PROBLEM DETAILS:
According to the text on wireless application service providers, who owns the applications that subscribers pay a fixed monthly fee to use?

##### TEXT

Wireless Application Service Providers

Application service providers (ASPs) host business-class applications in their data centers and make them available to customers on a subscription basis over the network.1 Among the business functions commonly outsourced in this way are customer relationship management (CRM), financial management, human resources, procurement, and enterprise resource planning (ERP).

The ASP owns the applications, and subscribers are charged a fixed monthly fee for use of the applications over secure network connections. Wireless ASPs (WASPs) provide hosted wireless applications so that companies will not have to build their own sophisticated wireless infrastructures.

An ASP enables customers to avoid many of the significant and unpredictable ongoing application management challenges and costs. Following the implementation of software applications, performed for a fixed fee or on a time and materials basis, customers pay a monthly service fee based largely on the number of applications used, total users, the level of service required, and other factors.

##########
##### THE DATA

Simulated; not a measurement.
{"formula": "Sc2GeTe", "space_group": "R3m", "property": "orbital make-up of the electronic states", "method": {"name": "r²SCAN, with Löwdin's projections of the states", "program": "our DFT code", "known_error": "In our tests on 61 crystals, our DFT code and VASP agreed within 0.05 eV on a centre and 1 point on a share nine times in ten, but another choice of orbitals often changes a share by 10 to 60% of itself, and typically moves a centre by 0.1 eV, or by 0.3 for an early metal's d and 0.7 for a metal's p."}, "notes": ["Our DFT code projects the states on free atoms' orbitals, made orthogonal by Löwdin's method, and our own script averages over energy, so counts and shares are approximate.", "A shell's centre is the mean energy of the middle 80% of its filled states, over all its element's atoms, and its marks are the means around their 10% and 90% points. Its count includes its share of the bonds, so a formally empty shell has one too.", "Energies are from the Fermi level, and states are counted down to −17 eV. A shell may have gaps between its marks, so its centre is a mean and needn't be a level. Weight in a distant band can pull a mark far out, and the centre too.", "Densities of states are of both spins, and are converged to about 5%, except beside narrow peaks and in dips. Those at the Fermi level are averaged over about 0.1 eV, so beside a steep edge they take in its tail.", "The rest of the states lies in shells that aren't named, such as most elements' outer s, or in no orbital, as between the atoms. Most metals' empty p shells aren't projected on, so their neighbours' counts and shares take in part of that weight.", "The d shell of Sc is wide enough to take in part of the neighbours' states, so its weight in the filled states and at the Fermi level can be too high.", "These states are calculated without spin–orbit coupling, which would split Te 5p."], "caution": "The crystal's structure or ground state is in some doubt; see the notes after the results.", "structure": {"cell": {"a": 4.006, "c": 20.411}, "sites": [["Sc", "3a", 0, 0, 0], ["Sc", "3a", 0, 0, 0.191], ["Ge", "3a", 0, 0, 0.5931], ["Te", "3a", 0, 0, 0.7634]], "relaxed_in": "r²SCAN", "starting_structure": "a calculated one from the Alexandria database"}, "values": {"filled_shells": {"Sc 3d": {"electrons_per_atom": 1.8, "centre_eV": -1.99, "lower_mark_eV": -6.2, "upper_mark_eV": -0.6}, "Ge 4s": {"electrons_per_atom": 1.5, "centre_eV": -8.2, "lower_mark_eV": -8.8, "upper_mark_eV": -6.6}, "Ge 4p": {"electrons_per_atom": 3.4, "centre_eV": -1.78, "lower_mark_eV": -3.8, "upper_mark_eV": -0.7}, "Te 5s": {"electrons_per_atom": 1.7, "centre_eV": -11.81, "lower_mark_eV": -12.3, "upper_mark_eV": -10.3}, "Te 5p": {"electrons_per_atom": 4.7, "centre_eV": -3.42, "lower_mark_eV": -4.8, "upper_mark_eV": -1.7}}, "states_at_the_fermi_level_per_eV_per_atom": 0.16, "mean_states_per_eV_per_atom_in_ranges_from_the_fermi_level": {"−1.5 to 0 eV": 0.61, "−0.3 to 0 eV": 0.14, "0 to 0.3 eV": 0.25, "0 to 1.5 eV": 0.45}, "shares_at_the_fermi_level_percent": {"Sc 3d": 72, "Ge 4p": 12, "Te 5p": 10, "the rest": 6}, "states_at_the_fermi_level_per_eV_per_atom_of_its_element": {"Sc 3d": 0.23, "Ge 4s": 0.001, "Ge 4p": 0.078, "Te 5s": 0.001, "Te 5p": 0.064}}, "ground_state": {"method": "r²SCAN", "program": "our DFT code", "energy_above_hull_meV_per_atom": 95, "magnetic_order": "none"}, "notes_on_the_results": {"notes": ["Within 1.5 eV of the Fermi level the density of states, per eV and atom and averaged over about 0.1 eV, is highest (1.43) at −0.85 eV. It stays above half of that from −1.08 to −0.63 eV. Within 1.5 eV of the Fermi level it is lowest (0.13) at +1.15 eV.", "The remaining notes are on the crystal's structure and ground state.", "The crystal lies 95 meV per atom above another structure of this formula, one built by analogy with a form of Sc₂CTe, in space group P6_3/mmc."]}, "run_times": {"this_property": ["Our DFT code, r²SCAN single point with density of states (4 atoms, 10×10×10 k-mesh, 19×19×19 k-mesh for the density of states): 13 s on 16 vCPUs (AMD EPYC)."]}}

##########

RESULT:
The ASP (application service provider) owns the applications.